The entry of advertising into this fantasy realm was the first chink in F1′s armor. With costs rising, the teams needed a source of money and the advertisers were happy to provide it. Fortunately (and probably because this coincided fairly closely with the restriction of tobacco advertising – F1 was a convenient loophole through the new regulations), no-one looked too closely at the figures to see if they were getting a decent return on their investment – the names were on the cars and the theory was that this was enough to sell the product.

But the manufacturers are a very different kettle of fish. Forget all the nonsense about F1 providing useful developments relevant to road cars – manufacturers have their research departments and do not need F1 to test their theories.
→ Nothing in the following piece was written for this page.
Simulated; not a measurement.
{"formula": "Ce2ThSi6", "space_group": "P6/mmm", "property": "orbital make-up of the electronic states", "method": {"name": "r²SCAN, with Löwdin's projections of the states", "program": "our DFT code", "known_error": "In our tests on 61 crystals, our DFT code and VASP agreed within 0.05 eV on a centre and 1 point on a share nine times in ten, but another choice of orbitals often changes a share by 10 to 60% of itself, and typically moves a centre by 0.1 eV, or by 0.3 for an early metal's d and 0.7 for a metal's p."}, "notes": ["Our DFT code projects the states on free atoms' orbitals, made orthogonal by Löwdin's method, and our own script averages over energy, so counts and shares are approximate.", "A shell's centre is the mean energy of the middle 80% of its filled states, over all its element's atoms, and its marks are the means around their 10% and 90% points. Its count includes its share of the bonds, so a formally empty shell has one too.", "Energies are from the Fermi level, and states are counted down to −12 eV, or −17 for Ce 5d, Th 6d and Si 3p. A shell may have gaps between its marks, so its centre is a mean and needn't be a level. Weight in a distant band can pull a mark far out, and the centre too.", "Densities of states are of both spins, and are converged to about 5%, except beside narrow peaks and in dips. Those at the Fermi level are averaged over about 0.1 eV, so beside a steep edge they take in its tail.", "The rest of the states lies in shells that aren't named, such as most elements' outer s, or in no orbital, as between the atoms. Most metals' empty p shells aren't projected on, so their neighbours' counts and shares take in part of that weight.", "The d shells of Ce and Th are wide enough to take in part of the neighbours' states, so their weight in the filled states and at the Fermi level can be too high.", "The f shell of Th is empty in the free atom, so its count is mixed in from other states, and its weight in the filled states and at the Fermi level depends much on the projection.", "These states are calculated without spin–orbit coupling, which would split Ce 4f, Th 5f and Th 6d.", "The remaining notes are on the crystal's structure and ground state.", "r²SCAN leaves the 4f electron of trivalent Ce at the Fermi level, which can make an insulator a metal. A partly filled 4f shell has several states in r²SCAN, and a calculation can end in one that is up to 0.1 eV per atom above the lowest."], "caution": "The crystal's structure or ground state is in some doubt; see the notes after the results.", "structure": {"cell": {"a": 7.074, "c": 4.191}, "sites": [["Ce", "2c", "1/3", "2/3", 0], ["Th", "1a", 0, 0, 0], ["Si", "6k", 0.3338, 0, 0.5]], "relaxed_in": "r²SCAN", "starting_structure": "a calculated one from the Alexandria database"}, "values": {"filled_shells": {"Ce 5d": {"electrons_per_atom": 2.4, "centre_eV": -2.78, "lower_mark_eV": -8.5, "upper_mark_eV": -0.5}, "Ce 4f": {"electrons_per_atom": 1.1, "centre_eV": -0.44, "lower_mark_eV": -1.9, "upper_mark_eV": -0.1}, "Th 6d": {"electrons_per_atom": 2.9, "centre_eV": -2.99, "lower_mark_eV": -8.8, "upper_mark_eV": -0.6}, "Th 5f": {"electrons_per_atom": 0.6, "centre_eV": -1.39, "lower_mark_eV": -5.6, "upper_mark_eV": -0.2}, "Si 3p": {"electrons_per_atom": 2.7, "centre_eV": -3.95, "lower_mark_eV": -8.3, "upper_mark_eV": -1.1}}, "states_at_the_fermi_level_per_eV_per_atom": 0.66, "mean_states_per_eV_per_atom_in_ranges_from_the_fermi_level": {"−1.5 to 0 eV": 0.56, "−0.3 to 0 eV": 0.76, "0 to 0.3 eV": 0.77, "0 to 1.5 eV": 2.05}, "shares_at_the_fermi_level_percent": {"Ce 4f": 50, "Si 3p": 17, "Ce 5d": 12, "Th 6d": 6, "Th 5f": 5, "the rest": 9}, "states_at_the_fermi_level_per_eV_per_atom_of_its_element": {"Ce 5d": 0.36, "Ce 4f": 1.5, "Th 6d": 0.35, "Th 5f": 0.32, "Si 3p": 0.17}}, "ground_state": {"method": "r²SCAN", "program": "our DFT code", "energy_above_hull_meV_per_atom": 4, "magnetic_order": "antiferromagnetic"}, "notes_on_the_results": {"notes": ["Within 1.5 eV of the Fermi level the density of states, per eV and atom and averaged over about 0.1 eV, is highest (3.50) at +1.10 eV. It stays above half of that from +0.83 to +1.48 eV. Within 1.5 eV of the Fermi level it is lowest (0.29) at −1.15 eV.", "The remaining notes are on the crystal's structure and ground state.", "Only some starts reach its moments, and DFT often gives such a metal moments that the real one lacks, so this one's may not be real.", "In its magnetic order, a distortion strains the crystal by up to 0.5%, which is averaged out in the structure that is given."]}, "run_times": {"this_property": ["Our DFT code, r²SCAN single point with density of states (18 atoms, 135 k-points, 864-point k-mesh for the density of states, spin-polarised): 4.4 min on 16 vCPUs (Intel Xeon)."]}}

They are there purely to prove that their products are better than anyone else’s – a marketing exercise that must show results or be excised from the balance sheet.

And, if the company experiences financial difficulties in the real world, the first thing it will do is try to cut costs. The millions spent on F1 with very little tangible return will stand out like a sore thumb just begging to be cut off. At which point, the company will leave F1.

In throwing in its lot with the manufacturers, F1 has tied itself to the ebb and flow of the real world. When car markets are buoyant, F1 will prosper with entrants and money; but, let the bottom fall out of the market and F1 will find itself in deep trouble, lacking participants and saddled with a formula designed for a more affluent era. The real world can be a cold and pitiless place at times.

The powers that be seek to offset this danger by presenting F1 as the leader in achieving low emissions – the sport that cares about the environment, indeed. If they can achieve this shift in public perception, the manufacturers will stay in for the benefits of being seen to care about green issues. Mighty Max has decreed that the majority of the public now see global warming as the major issue confronting mankind and that F1 must take note and follow the trend.

The problem is that it is a trend. In previous decades it was overpopulation that was going to end the world; then it was nuclear holocaust, then another ice age. When the present hullabaloo over global warming peters out through lack of solid scientific evidence, another threat will be invented by the alarmists and F1 will be left looking rather foolish.

The point missed by everyone is that F1 is a part of the entertainment industry. Oh, lip service is given in that the FIA are always looking for ways to improve the show and increase the audience; but the implications are not understood at all. Entertainment is essentially escapist – a fantasy world through which we can escape the real world for a while and indulge ourselves in pure, irresponsible bliss. By tying the sport ever closer to the harsh realities of the real world, Max forces us to remain in that uncomfortable environment and the possibilities for escape disappear.

Formula One is set to become a responsible, serious and relevant exercise in public relations. Which might help to improve its image in the eyes of the general public, although far more likely is that nobody will notice. And the lifeblood of the sport, the fans, will drain away as the races become just a huge advert for the car manufacturers.

Entertainment has become one of the most important industries in the world because we need it. Escape for a while is a necessary part of modern life because, for the vast majority, the daily round is meaningless and boring. And what better entertainment can there be than immensely powerful engines ripping through the fossil fuels, daring young drivers competing at the limits of human endurance and skill, and finely tuned projectiles in bright colors hurtling around a difficult track?

It’s a great show as long as you let them get on with it.